Random walks in small-world exponential treelike networks

TL;DR

This paper analyzes random walks on small-world exponential treelike networks, deriving exact scaling laws for trapping and first-passage times, and compares these results with other tree structures to understand information transmission efficiency.

Contribution

It provides exact analytical results for mean trapping time, mean sending time, and global mean first-passage time in small-world exponential trees, linking structure to random walk dynamics.

Findings

Mean trapping time scales linearly with network size N.

Mean sending time and global MFPT scale as N log N.

Shortest path length influences FPT scaling in trees.

Abstract

In this paper, we investigate random walks in a family of small-world trees having an exponential degree distribution.
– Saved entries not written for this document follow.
Output of a DFT surrogate for possibly hypothetical materials (not calculations):

Calculations on the CdMgS (93.75% Cd)/In₀.₁₂₅Al₀.₇₅Ga₀.₁₂₅As₀.₇₅Sb₀.₂₅ interface, (001) orientation, at the in-plane lattice constant of GaAs with ML-HSE06 + spin-orbit coupling (remark: this method failed a lab check) yield a conduction-band offset (second layer minus the first layer) of 0.83 eV.

With ML-HSE06 + spin-orbit coupling, we obtain for In0.6875Al0.3125As/In0.25Al0.75As0.1875Sb0.8125 on In0.875Al0.125As(001) (remark: this method failed a lab check) a conduction-band offset (second layer minus the first layer) of 0.93 eV.

With ML-HSE06 + spin-orbit coupling, we obtain for GaAs0.75P0.1875Sb0.0625/Si0.21875Ge0.78125 on InAs(001) (remark: this method failed a lab check) a conduction-band offset (second layer minus the first layer) of -0.06 eV.

Calculations on the Zn₀.₉₃₇₅Mg₀.₀₆₂₅S₀.₁₂₅Se₀.₈₇₅/SiGe (37.5% Ge) interface, (110) orientation, at the in-plane lattice constant of GaAs with ML-HSE06 + spin-orbit coupling (remark: this method failed a lab check) yield a conduction-band offset (second layer minus the first layer) of -0.19 eV.

With ML-HSE06 + spin-orbit coupling, we obtain for the AlGaSb (75% Al)/InGaP (37.5% In) interface, (110) orientation, at the in-plane lattice constant of GaSb (remark: this method failed a lab check) a conduction-band offset (second layer minus the first layer) of -1.09 eV.

With ML-HSE06 + spin-orbit coupling, we obtain for the Al₀.₀₆₂₅Ga₀.₉₃₇₅As₀.₄₃₇₅Sb₀.₅₆₂₅/InP interface, (110) orientation, at the in-plane lattice constant of InP (remark: this method failed a lab check) a conduction-band offset (second layer minus the first layer) of -0.26 eV.

Calculations on Hg0.625Zn0.375Te/InSb on CdTe(001) with ML-HSE06 + spin-orbit coupling (remark: this method failed a lab check) yield a conduction-band offset (second layer minus the first layer) of 0.12 eV.

Calculations on the In₀.₁₈₇₅Al₀.₀₆₂₅Ga₀.₇₅As/InAlAs (6.25% In) interface, (001) orientation, at the in-plane lattice constant of InP with ML-HSE06 + spin-orbit coupling (remark: this method failed a lab check) yield a conduction-band offset (second layer minus the first layer) of 0.50 eV.

Calculations on In0.4375Ga0.5625As0.1875P0.8125/AlAs0.125P0.875 on Ge(110) with ML-HSE06 + spin-orbit coupling (remark: this method failed a lab check) yield a conduction-band offset (second layer minus the first layer) of -0.24 eV.

Calculations on the ZnCdSe (68.75% Zn)/Zn₀.₅₆₂₅Mg₀.₄₃₇₅S₀.₀₆₂₅Se₀.₆₈₇₅Te₀.₂₅ interface, (001) orientation, at the in-plane lattice constant of Zn₀.₇₅Cd₀.₂₅Se with ML-HSE06 + spin-orbit coupling (remark: this method failed a lab check) yield a conduction-band offset (second layer minus the first layer) of 0.52 eV.

Calculations on the GaAsP (43.75% P)/In₀.₈₁₂₅Ga₀.₁₈₇₅As₀.₁₈₇₅P₀.₈₁₂₅ interface, (001) orientation, at the in-plane lattice constant of GaAs with ML-HSE06 + spin-orbit coupling (remark: this method failed a lab check) yield a conduction-band offset (second layer minus the first layer) of -0.42 eV.

With ML-HSE06 + spin-orbit coupling, we obtain for In0.3125Ga0.6875P/AlAs0.5625P0.4375 on GaAs(001) (remark: this method failed a lab check) a conduction-band offset (second layer minus the first layer) of -0.34 eV.

Calculations on the GaAsP (87.5% P)/ZnS interface, (110) orientation, at the in-plane lattice constant of AlP with ML-HSE06 + spin-orbit coupling (remark: this method failed a lab check) yield a conduction-band offset (second layer minus the first layer) of -0.11 eV.

Calculations on the AlAs/Al₀.₆₈₇₅Ga₀.₃₁₂₅As₀.₅₆₂₅P₀.₄₃₇₅ interface, (110) orientation, at the in-plane lattice constant of GaAs with ML-HSE06 + spin-orbit coupling (remark: this method failed a lab check) yield a conduction-band offset (second layer minus the first layer) of 0.05 eV.

With ML-HSE06 + spin-orbit coupling, we obtain for the CdSe/MgSeTe (68.75% Te) interface, (001) orientation, at the in-plane lattice constant of GaSb (remark: this method failed a lab check) a conduction-band offset (second layer minus the first layer) of 1.52 eV.

Calculations on the Si₀.₄₀₆₂₅Ge₀.₅Sn₀.₀₉₃₇₅/Si interface, (001) orientation, at the in-plane lattice constant of Si₀.₂₅Ge₀.₇₅ with ML-HSE06 + spin-orbit coupling (remark: this method failed a lab check) yield a conduction-band offset (second layer minus the first layer) of -0.62 eV.

Calculations on Hg0.5Zn0.5Se/GaAs on In0.25Al0.75P(110) with ML-HSE06 + spin-orbit coupling (remark: this method failed a lab check) yield a conduction-band offset (second layer minus the first layer) of 0.88 eV.

With ML-HSE06 + spin-orbit coupling, we obtain for the AlPSb (93.75% Sb)/Hg₀.₁₂₅Zn₀.₅Cd₀.₃₇₅Se interface, (001) orientation, at the in-plane lattice constant of GaSb (remark: this method failed a lab check) a conduction-band offset (second layer minus the first layer) of -1.13 eV.

Calculations on the InGaAs (31.25% In)/GaAsP (25% P) interface, (001) orientation, at the in-plane lattice constant of In₀.₃₇₅Al₀.₆₂₅As with ML-HSE06 + spin-orbit coupling (remark: this method failed a lab check) yield a conduction-band offset (second layer minus the first layer) of 0.36 eV.

Calculations on the AlGaAs (68.75% Al)/Al₀.₁₈₇₅Ga₀.₈₁₂₅As₀.₉₃₇₅Sb₀.₀₆₂₅ interface, (001) orientation, at the in-plane lattice constant of AlAs₀.₈₇₅Sb₀.₁₂₅ with ML-HSE06 + spin-orbit coupling (remark: this method failed a lab check) yield a conduction-band offset (second layer minus the first layer) of -0.24 eV.

Calculations on the ZnO/AlGaN (6.25% Al) interface, (101̄0) orientation, at the in-plane lattice constant of GaN with ML-HSE06 + spin-orbit coupling (remark: this method failed a lab check) yield a conduction-band offset (second layer minus the first layer) of 0.41 eV.

With ML-HSE06 + spin-orbit coupling, we obtain for In0.25Al0.75N/In0.0625Al0.1875Ga0.75N on GaN(0001) (remark: this method failed a lab check) a conduction-band offset (second layer minus the first layer) of -0.04 eV.

Calculations on GaAs0.6875Sb0.3125/In0.0625Al0.8125Ga0.125As on InP(001) with ML-HSE06 + spin-orbit coupling (remark: this method failed a lab check) yield a conduction-band offset (second layer minus the first layer) of 0.37 eV.

With ML-HSE06 + spin-orbit coupling, we obtain for the AlGaAs (43.75% Al)/In₀.₂₅Al₀.₇₅As₀.₈₁₂₅P₀.₁₈₇₅ interface, (001) orientation, at the in-plane lattice constant of In₀.₀₆₂₅Ga₀.₉₃₇₅As (remark: this method failed a lab check) a conduction-band offset (second layer minus the first layer) of -0.16 eV.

First, we address a trapping problem, that is, a particular case of random walks with an immobile trap located at the initial node. We obtain the exact mean trapping time defined as the average of first-passage time (FPT) from all nodes to the trap, which scales linearly with the network order $N$ in large networks. Then, we determine analytically the mean sending time, which is the mean of the FPTs from the initial node to all other nodes, and show that it grows with $N$ in the order of $N \ln N$. After that, we compute the precise global mean first-passage time among all pairs of nodes and find that it also varies in the order of $N \ln N$ in the large limit of $N$. After obtaining the relevant quantities, we compare them with each other and related our results to the efficiency for information transmission by regarding the walker as an information messenger. Finally, we compare our results with those previously reported for other trees with different structural properties (e.g., degree distribution), such as the standard fractal trees and the scale-free small-world trees, and show that the shortest path between a pair of nodes in a tree is responsible for the scaling of FPT between the two nodes.